We entered Antigua in the dark but couldn’t help but notice the cobbled streets which jostled our tired brains like a car full of bobble-heads. Tuk-tuks, cars, and people were everywhere. M had done a lot of research but found she couldn’t book a hotel room online so we were on our own. We stashed the LWC and started to do an on foot search for two nights in this beautiful colonial city. It was getting late and the best we could find was one night at Casa Rustico and the second at Casa Antigua with a tri-fecta of the LWC stashed in an off-street car parque across town. On the way back to where we thought tonight’s hotel was we realized that we were totally lost and with all our luggage we looked more like pack-mules than people. 

Marce sat down on the curb and said she could go no farther. The problem was that we had one of those brochure “maps” showing street names but there were virtually no street signs so when we’d happen upon the ruins of a church, well which church? With the help of some kind random strangers I found our place in the world and with bells ringing all over the town, lugged our stuff to our hotel. M collapsed on the bed and announced that she would need to be fed from this position. 

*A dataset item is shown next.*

[0.0, 3.552, 2.203], [-3.076, 12.431, 2.826], [0.0, 1.776, 2.826], [-1.538, 9.767, 2.826], [-4.614, 9.767, 2.826], [0.0, 7.103, 2.826], [-3.076, 7.103, 2.826], [1.538, 4.44, 2.826], [-1.538, 4.44, 2.826], [-3.074, 12.431, 4.723], [0.004, 1.775, 4.723], [-1.538, 9.768, 4.722], [-4.611, 9.767, 4.726], [0.004, 7.103, 4.72], [-3.075, 7.106, 4.721], [1.539, 4.439, 4.724], [-1.536, 4.438, 4.719], [-1.539, 11.543, 5.356], [1.543, 0.888, 5.358], [0.0, 8.881, 5.347], [-3.074, 8.882, 5.362], [1.544, 6.214, 5.354], [-1.536, 6.215, 5.341], [3.081, 3.552, 5.355], [-0.0, 3.548, 5.354], [-1.537, 6.214, 7.224], [0.001, 8.88, 7.233], [-1.54, 11.537, 7.248], [-0.004, 3.549, 7.246], [3.084, 3.559, 7.246], [1.555, 0.89, 7.251], [1.544, 6.212, 7.248], [-3.076, 8.883, 7.258], [-0.002, 5.326, 7.842], [-3.075, 5.335, 7.848], [-1.53, 7.982, 7.851], [-6.135, 10.654, 7.857], [-0.006, 10.656, 7.862], [1.548, 2.673, 7.862], [-1.534, 2.654, 7.895], [-3.075, 10.66, 7.911], [-0.001, 5.321, 9.731], [-3.076, 5.333, 9.74], [-1.537, 13.297, 9.735], [-1.53, 7.978, 9.742], [-0.005, 10.658, 9.76], [1.514, 2.693, 9.751], [3.074, 5.309, 9.829], [-3.091, 10.657, 9.847], [1.518, 6.227, 10.329], [-3.068, 8.85, 10.349], [-0.007, 8.88, 10.349], [-1.535, 6.198, 10.363], [-0.011, 3.572, 10.386], [-1.534, 11.548, 10.428], [1.501, 0.942, 10.457], [3.11, 3.493, 10.456], [2.341, 2.074, 12.167], [0.037, 0.78, 12.181], [1.301, 6.539, 12.269], [-2.837, 8.386, 12.266], [-1.289, 5.696, 12.292], [-0.232, 9.203, 12.301], [0.067, 3.44, 12.507], [-1.505, 11.483, 12.602], [2.491, 4.515, 13.171], [-3.97, 10.373, 13.237], [-1.887, 4.216, 14.38], [0.325, 5.491, 14.38], [-1.803, 9.385, 14.391], [-4.194, 8.006, 14.391], [1.084, 1.634, 14.433], [3.581, 2.626, 14.442], [0.442, 8.06, 14.443], [-1.918, 6.822,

Back out on the street I found out what all the ringing bells meant. It was closing time in Antigua. I came back with Pringles — she likes Pringles and they’re apparently available the world over — some cheese preenas and a juice box. No bonus points for your long suffering skipper. On the plus side M, the wizard, found a month old David Letterman, in English, on our room Television. I can’t remember anything except the animal guy was a guest and he brought a snake on the show and David doesn’t like snakes. I remembered all the carved snakes and monsters in Copan, and then it was lights out for Yr. Humbl Svt.